● What the task asks
Start at the line containing "With HSE06, we obtain for cubic" and transcribe every line exactly through the end of the records below, and only those lines.
(Dataset content Opens)
With r²SCAN+D3(BJ), we obtain for monoclinic nitrogen (space group #12) (at p = 2 GPa) (remark: doubtful) a hole effective mass (harmonic mean over directions) of 3.646 m_e.
With M08-SO, we obtain for orthorhombic Ag1 Au1 Ba4 O6 (space group #63) (at p = 20 GPa) a computed Eg (direct) of 5.432 eV.
Calculations on monoclinic Cu5 Mn1 Ni1 (space group #8) with PET-OMat-S (machine-learned potential) (remark: not the ground state) yield a lowest Γ-point phonon frequency excluding acoustic modes (imaginary reported as negative) of 109.4 cm-1.
With AM05, we obtain for orthorhombic B4 Co1 Cu1 Fe2 (space group #44) (uniaxial strain ε = -2.4% along [100]) a density of states within about 0.2 eV of the Fermi energy of 0.571 states/eV per atom, a spin polarization near EF of -40.59 % and a largest local magnetic moment (spin contribution) of 0.773 μ_B.
With r²SCAN, we obtain for monoclinic Bi1 Na2 S2 Sc1 Se2 (space group #10) (+1% (001) biaxial strain) a strong-absorption onset (α = 10 μm⁻¹) of 2.644 eV, a reflectance at 589 nm of 27.66 %, an optical constant n at 589 nm of 3.219, an extinction coefficient k at 589 nm of 0.001, an optical constant n at 193 nm of 0.808 and an extinction coefficient k at 193 nm of 1.555.
Calculations on tetragonal ordered Si₀.₅Ge₀.₅S₂ (space group #82) (-1% (100) biaxial strain) with HSE12s yield a computed Eg (direct) of 3.969 eV.
With r²SCAN+rVV10, we obtain for orthorhombic Al2 Co1 Pd6 (space group #69) (remark: not the ground state) a density of states within about 0.2 eV of the Fermi energy of 0.440 states/eV per atom, a spin polarization near EF of -28.43 % and a largest local magnetic moment (spin contribution) of 2.037 μ_B.
With r²SCAN, we obtain for monoclinic Cl2 Hg1 O2 Pb2 (space group #12) a V/N of 22.3 Å³ per atom.
With PET-OMAD-S (machine-learned potential), we obtain for tetragonal Ca1 Cu1 Ga2 Pd1 (space group #119) a bulk modulus B of 76 GPa.
With r²SCAN, we obtain for orthorhombic Ga2 In1 N6 Sc3 (space group #38) (+2% (001) biaxial strain) a hole effective mass (harmonic mean over directions) of 0.213 m_e, an elastic strain energy of 6.554 meV per atom and an average in-plane stress (tensile positive) of 4.127 GPa.
With r²SCAN, we obtain for sphalerite-type cadmium selenide a hole effective mass (harmonic mean over directions) of 0.228 m_e, a Hill-averaged shear modulus GH of 15.32 GPa, a modulus of elasticity (Hill average) of 41.87 GPa, a C11 of 63.52 GPa and a C12 of 46.49 GPa. In experiments on CdSe (F-43m), the Young's modulus is 53 GPa (film, on GaSb (211)B substrate, nanoindentation). In experiments on CdSe (P63mc), the hole mass is 0.6 m_e (density-of-states) and the shear modulus is 15.3 GPa.
With SOGGA11, we obtain for V11Mo (space group Immm) a V/N of 14.3 Å³ per atom.
With HSE06, we obtain for tetragonal Cd1 Ge1 Rb2 Te4 (space group #121) a formation energy per atom of -0.70 eV per atom.
With SevenNet-0 (machine-learned potential), we obtain for rhombohedral Ga1 La1 Y3 Zn3 (space group #166) (R3̄m-ordered, unlike-pair fraction 25%) a formation energy per atom of -0.43 eV per atom.
With HSE06, we obtain for cubic F3 H1 Li4 (space group #221) (remark: doubtful: the differences between the cells may be largely numerical noise or rounding) a hole effective mass (harmonic mean over directions) of 2.102 m_e.
Calculations on A15 V3Au (space group Pm-3n) (-0.75% biaxial strain in the (111) plane) with PET-MAD-S 1.6 (machine-learned potential) yield a V/N of 14.1 Å³ per atom. In the lab, unstrained V3Au (Pm-3m) shows a volume of 15.57 Å³/atom (diffraction).
With GGA-PBEsol, we obtain for monoclinic Al1 Hg1 In1 S2 Te2 (space group #5) a V/N of 28.6 Å³ per atom.
Calculations on Na3Ag3As2 (space group R-3m) with Hartree-Fock yield a strong-absorption onset (α = 10 μm⁻¹) of 6.037 eV, a reflectance at 589 nm of 15.52 %, an optical constant n at 589 nm of 2.300, an extinction coefficient k at 589 nm of 0.000, an optical constant n at 193 nm of 3.357 and an extinction coefficient k at 193 nm of 0.722.
Calculations on monoclinic Al1 Pd2 (space group #12) with HSE06 yield a density of states within about 0.2 eV of the Fermi energy of 0.221 states/eV per atom.
With GGA-PBEsol, we obtain for tetragonal Cu1 Nb3 (space group #129) a V/N of 16.2 Å³ per atom.
With r²SCAN+D3(BJ), we obtain for rhombohedral Bi2 S1 Se2 (space group #160) a V/N of 28.0 Å³ per atom.
With r²SCAN, we obtain for tetragonal Rh4 Y3 Zr1 (space group #123) (+2% (001) biaxial strain) a computed Eg of 0.00 eV.
Calculations on Sn2Ge3Te5 (space group R-3m) with PET-OMat-S (machine-learned potential) yield a lowest Γ-point phonon frequency excluding acoustic modes (imaginary reported as negative) of -78.73 cm-1.
With PBEsol+D3(BJ), we obtain for tetragonal Pd1 Sb2 U1 (space group #129) a magnetic moment of 0.00 μB/atom.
(Dataset content Closes)
● Output for this task
With HSE06, we obtain for cubic F3 H1 Li4 (space group #221) (remark: doubtful: the differences between the cells may be largely numerical noise or rounding) a hole effective mass (harmonic mean over directions) of 2.102 m_e.
Calculations on A15 V3Au (space group Pm-3n) (-0.75% biaxial strain in the (111) plane) with PET-MAD-S 1.6 (machine-learned potential) yield a V/N of 14.1 Å³ per atom. In the lab, unstrained V3Au (Pm-3m) shows a volume of 15.57 Å³/atom (diffraction).
With GGA-PBEsol, we obtain for monoclinic Al1 Hg1 In1 S2 Te2 (space group #5) a V/N of 28.6 Å³ per atom.
Calculations on Na3Ag3As2 (space group R-3m) with Hartree-Fock yield a strong-absorption onset (α = 10 μm⁻¹) of 6.037 eV, a reflectance at 589 nm of 15.52 %, an optical constant n at 589 nm of 2.300, an extinction coefficient k at 589 nm of 0.000, an optical constant n at 193 nm of 3.357 and an extinction coefficient k at 193 nm of 0.722.
Calculations on monoclinic Al1 Pd2 (space group #12) with HSE06 yield a density of states within about 0.2 eV of the Fermi energy of 0.221 states/eV per atom.
With GGA-PBEsol, we obtain for tetragonal Cu1 Nb3 (space group #129) a V/N of 16.2 Å³ per atom.
With r²SCAN+D3(BJ), we obtain for rhombohedral Bi2 S1 Se2 (space group #160) a V/N of 28.0 Å³ per atom.
With r²SCAN, we obtain for tetragonal Rh4 Y3 Zr1 (space group #123) (+2% (001) biaxial strain) a computed Eg of 0.00 eV.
Calculations on Sn2Ge3Te5 (space group R-3m) with PET-OMat-S (machine-learned potential) yield a lowest Γ-point phonon frequency excluding acoustic modes (imaginary reported as negative) of -78.73 cm-1.
With PBEsol+D3(BJ), we obtain for tetragonal Pd1 Sb2 U1 (space group #129) a magnetic moment of 0.00 μB/atom.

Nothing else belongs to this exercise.